▸ **Task**:
Use the email thread about marking duplicate reads to answer these.
(a) Which three values are extracted from the read name?
(b) Which two tools are used to set the read group, depending on the inputs?
(c) On what date was the quoted message from Anna Salzberg sent?

Thanks Anna for the example set. I have observed a few things regarding
this issue
The first is that we do not extract the lane # from the read name, only
tile, x-coordinate, and y-coordinate. You can see this in the code here if
you are interested:
https://github.com/broadinstitute/picard/blob/master/src/java/picard/sam/markduplicates/util/OpticalDuplicateFinder.java#L84-L104
Secondly, we also do not retrieve either the barcode information or library
identifier in the read name, since they themselves are not embedded in the
read name. Both barcode and library identifier are also important to
condition upon when searching for optical duplicates, or duplicates in
general.
This brings us to where *do* we expect to retrieve this information? We
use the read group header lines to capture lane, barcode, library, flowcell
(for Illumina) and other information for specific sets or groups of reads.
If this information is given, which I recommend that as a best practice it
should, MarkDuplicates will behave as you expect. I believe it is much
more robust to annotate these metadata in the header rather than rely on
parsing read names wholly, since read name structures do change, albeit
infrequently.
I would recommend adding read groups to your SAM header within your
pipeline. We use FastqToSam or IlluminaBasecallsToSam to set the read
group appropriately depending on our inputs. In Picard, we also have tools
like AddOrReplaceReadGroups that can help you add read groups prior to
marking duplicates.
Nils
On Thu, Oct 16, 2014 at 3:52 PM, Salzberg, Anna <asalzb...@hmc.psu.edu>
wrote:
> Hi,
>
>
>
> Attached is a very small illustration set.

▸ **Record excerpts**:
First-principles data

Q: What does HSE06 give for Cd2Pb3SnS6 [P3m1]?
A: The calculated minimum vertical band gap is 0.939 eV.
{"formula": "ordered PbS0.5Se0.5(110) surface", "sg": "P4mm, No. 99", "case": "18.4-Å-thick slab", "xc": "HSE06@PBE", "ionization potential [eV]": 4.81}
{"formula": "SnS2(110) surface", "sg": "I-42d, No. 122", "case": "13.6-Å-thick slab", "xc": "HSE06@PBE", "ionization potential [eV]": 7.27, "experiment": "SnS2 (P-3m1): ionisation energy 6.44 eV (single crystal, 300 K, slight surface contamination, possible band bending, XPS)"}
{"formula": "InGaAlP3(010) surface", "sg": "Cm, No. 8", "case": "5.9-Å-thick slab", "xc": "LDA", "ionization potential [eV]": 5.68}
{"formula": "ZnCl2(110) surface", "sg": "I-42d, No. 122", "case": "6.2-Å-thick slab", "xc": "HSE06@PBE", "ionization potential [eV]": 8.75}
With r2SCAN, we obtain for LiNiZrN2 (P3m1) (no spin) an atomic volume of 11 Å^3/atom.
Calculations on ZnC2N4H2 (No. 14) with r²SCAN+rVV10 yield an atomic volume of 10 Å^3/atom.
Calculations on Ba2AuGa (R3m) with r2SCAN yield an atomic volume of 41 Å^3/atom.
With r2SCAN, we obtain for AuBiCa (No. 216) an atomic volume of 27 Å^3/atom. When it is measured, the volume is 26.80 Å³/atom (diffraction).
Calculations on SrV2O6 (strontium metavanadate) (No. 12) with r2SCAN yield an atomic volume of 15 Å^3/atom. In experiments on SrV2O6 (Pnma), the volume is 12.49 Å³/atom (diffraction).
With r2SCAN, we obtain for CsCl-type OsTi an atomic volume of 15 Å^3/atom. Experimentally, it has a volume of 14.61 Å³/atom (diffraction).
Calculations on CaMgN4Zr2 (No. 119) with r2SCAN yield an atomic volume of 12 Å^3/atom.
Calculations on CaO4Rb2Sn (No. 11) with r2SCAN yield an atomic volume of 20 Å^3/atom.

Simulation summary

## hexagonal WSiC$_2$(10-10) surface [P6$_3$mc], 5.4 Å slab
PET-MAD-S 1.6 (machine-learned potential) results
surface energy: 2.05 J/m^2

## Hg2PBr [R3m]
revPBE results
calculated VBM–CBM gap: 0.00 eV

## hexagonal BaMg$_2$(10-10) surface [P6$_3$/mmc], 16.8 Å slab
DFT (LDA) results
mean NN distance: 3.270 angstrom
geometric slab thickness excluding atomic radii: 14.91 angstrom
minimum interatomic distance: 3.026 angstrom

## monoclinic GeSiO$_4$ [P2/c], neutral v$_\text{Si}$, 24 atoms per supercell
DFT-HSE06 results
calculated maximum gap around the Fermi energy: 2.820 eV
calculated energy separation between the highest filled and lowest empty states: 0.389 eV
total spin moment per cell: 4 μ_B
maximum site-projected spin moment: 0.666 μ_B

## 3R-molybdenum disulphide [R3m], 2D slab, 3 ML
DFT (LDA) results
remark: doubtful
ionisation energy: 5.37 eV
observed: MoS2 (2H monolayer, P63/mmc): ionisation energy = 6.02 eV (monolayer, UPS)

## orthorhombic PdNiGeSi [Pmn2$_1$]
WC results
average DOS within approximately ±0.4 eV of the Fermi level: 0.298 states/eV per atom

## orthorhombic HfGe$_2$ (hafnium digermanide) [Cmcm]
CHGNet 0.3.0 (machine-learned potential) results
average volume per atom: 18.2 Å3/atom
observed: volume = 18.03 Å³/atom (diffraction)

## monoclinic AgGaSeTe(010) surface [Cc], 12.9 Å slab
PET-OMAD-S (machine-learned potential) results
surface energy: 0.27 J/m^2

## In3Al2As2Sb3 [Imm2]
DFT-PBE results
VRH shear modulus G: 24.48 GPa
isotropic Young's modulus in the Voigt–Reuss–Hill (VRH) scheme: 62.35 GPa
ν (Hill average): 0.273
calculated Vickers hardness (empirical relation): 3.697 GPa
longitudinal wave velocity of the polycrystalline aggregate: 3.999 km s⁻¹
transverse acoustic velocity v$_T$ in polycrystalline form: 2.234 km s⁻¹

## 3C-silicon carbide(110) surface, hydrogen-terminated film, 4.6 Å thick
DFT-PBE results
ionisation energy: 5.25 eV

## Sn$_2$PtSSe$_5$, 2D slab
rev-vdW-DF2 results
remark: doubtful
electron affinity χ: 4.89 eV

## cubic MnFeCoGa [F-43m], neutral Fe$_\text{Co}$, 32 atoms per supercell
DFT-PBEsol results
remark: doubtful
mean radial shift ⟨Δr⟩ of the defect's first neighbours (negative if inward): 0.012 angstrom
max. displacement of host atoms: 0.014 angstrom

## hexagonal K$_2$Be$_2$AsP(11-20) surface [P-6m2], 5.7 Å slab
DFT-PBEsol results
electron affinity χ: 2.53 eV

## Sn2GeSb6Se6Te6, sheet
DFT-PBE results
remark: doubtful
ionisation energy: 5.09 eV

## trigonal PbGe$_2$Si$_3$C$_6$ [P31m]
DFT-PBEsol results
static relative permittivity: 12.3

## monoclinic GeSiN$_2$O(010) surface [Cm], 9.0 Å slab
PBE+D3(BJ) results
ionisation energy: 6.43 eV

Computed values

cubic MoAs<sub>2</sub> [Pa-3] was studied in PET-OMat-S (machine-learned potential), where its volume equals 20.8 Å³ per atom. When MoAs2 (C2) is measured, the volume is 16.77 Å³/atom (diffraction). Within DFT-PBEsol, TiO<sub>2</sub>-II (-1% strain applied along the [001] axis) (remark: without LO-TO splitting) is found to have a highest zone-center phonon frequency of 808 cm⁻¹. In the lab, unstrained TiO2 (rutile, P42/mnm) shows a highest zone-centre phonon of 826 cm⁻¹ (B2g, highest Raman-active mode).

...

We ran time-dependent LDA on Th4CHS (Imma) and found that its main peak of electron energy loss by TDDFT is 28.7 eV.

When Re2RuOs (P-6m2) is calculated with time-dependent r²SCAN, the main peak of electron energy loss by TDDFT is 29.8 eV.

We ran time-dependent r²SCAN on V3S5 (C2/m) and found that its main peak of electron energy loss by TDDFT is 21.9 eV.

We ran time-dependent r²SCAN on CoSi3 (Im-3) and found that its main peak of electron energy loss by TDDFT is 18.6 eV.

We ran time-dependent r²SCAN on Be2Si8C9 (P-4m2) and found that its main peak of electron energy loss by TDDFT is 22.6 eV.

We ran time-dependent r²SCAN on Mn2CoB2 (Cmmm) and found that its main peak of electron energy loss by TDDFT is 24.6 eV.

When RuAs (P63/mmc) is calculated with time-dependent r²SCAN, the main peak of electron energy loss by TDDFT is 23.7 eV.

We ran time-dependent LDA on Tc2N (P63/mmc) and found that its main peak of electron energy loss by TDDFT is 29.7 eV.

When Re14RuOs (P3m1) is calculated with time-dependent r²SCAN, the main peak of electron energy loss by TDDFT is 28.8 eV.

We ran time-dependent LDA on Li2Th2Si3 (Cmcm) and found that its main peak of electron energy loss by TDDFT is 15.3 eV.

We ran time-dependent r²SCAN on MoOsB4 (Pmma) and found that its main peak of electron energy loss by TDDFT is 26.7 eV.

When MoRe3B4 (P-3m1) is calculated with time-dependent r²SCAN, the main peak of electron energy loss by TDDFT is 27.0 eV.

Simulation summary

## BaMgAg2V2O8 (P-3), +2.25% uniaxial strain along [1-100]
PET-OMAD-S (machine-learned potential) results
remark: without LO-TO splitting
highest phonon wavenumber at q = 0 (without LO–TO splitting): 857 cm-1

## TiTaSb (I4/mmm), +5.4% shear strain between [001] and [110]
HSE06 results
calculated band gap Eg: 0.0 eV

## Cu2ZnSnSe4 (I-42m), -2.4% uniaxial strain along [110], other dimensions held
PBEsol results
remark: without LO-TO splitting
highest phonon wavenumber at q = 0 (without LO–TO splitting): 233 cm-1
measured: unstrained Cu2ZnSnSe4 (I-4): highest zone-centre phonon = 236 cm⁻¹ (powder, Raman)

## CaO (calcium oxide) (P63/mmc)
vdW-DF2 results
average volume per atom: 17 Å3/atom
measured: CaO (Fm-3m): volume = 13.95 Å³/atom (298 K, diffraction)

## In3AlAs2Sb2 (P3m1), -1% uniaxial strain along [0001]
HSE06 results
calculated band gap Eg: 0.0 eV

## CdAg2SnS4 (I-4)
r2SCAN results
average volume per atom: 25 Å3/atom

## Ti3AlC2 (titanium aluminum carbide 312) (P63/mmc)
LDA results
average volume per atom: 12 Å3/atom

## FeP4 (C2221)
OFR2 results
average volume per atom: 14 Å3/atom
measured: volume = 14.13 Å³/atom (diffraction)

* * *

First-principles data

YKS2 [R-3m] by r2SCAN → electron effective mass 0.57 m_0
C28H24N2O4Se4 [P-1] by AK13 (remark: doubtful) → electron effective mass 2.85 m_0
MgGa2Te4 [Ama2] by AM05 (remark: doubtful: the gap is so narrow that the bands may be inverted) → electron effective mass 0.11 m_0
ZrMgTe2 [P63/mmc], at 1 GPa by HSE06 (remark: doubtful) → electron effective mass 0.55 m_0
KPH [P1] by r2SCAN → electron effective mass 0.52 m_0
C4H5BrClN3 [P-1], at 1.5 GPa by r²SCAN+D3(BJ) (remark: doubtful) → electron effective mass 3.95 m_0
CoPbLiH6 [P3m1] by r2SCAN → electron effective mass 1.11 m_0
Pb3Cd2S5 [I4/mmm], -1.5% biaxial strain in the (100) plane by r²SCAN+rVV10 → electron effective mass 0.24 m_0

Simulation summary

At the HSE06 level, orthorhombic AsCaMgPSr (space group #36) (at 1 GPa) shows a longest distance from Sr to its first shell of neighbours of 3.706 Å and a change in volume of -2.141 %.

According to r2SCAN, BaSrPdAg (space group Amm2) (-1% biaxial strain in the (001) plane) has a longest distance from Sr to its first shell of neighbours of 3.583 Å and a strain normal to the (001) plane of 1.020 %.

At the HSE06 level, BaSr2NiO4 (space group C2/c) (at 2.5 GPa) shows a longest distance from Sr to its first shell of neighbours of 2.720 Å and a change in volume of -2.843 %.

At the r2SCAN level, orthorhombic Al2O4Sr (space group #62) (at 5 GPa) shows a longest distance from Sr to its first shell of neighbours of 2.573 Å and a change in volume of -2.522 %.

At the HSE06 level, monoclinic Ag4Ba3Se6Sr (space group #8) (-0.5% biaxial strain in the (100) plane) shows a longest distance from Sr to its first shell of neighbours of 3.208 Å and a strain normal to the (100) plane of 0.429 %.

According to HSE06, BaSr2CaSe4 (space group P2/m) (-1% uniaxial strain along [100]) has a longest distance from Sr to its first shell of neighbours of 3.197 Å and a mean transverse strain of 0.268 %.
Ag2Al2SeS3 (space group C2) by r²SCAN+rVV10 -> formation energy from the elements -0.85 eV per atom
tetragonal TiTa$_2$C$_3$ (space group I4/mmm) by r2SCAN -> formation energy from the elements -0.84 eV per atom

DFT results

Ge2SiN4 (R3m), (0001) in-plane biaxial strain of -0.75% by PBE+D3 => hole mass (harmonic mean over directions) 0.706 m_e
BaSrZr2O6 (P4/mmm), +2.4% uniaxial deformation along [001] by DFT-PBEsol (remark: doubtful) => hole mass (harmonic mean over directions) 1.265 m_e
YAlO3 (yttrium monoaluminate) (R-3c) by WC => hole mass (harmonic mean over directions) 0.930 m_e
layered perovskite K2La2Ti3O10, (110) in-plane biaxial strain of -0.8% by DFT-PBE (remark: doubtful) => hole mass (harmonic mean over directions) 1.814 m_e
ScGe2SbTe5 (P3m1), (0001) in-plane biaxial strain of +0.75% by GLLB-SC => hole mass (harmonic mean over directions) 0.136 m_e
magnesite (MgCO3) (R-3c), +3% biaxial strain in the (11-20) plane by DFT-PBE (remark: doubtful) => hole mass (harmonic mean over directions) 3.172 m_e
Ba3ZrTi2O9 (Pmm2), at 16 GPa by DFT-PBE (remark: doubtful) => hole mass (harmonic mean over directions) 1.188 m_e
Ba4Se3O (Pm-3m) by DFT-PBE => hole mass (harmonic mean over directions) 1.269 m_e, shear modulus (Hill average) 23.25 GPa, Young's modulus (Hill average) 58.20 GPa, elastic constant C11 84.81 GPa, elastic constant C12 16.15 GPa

▸ **Response for this exercise**:
(a) Tile, x-coordinate, and y-coordinate.
(b) FastqToSam or IlluminaBasecallsToSam.
(c) Thu, Oct 16, 2014.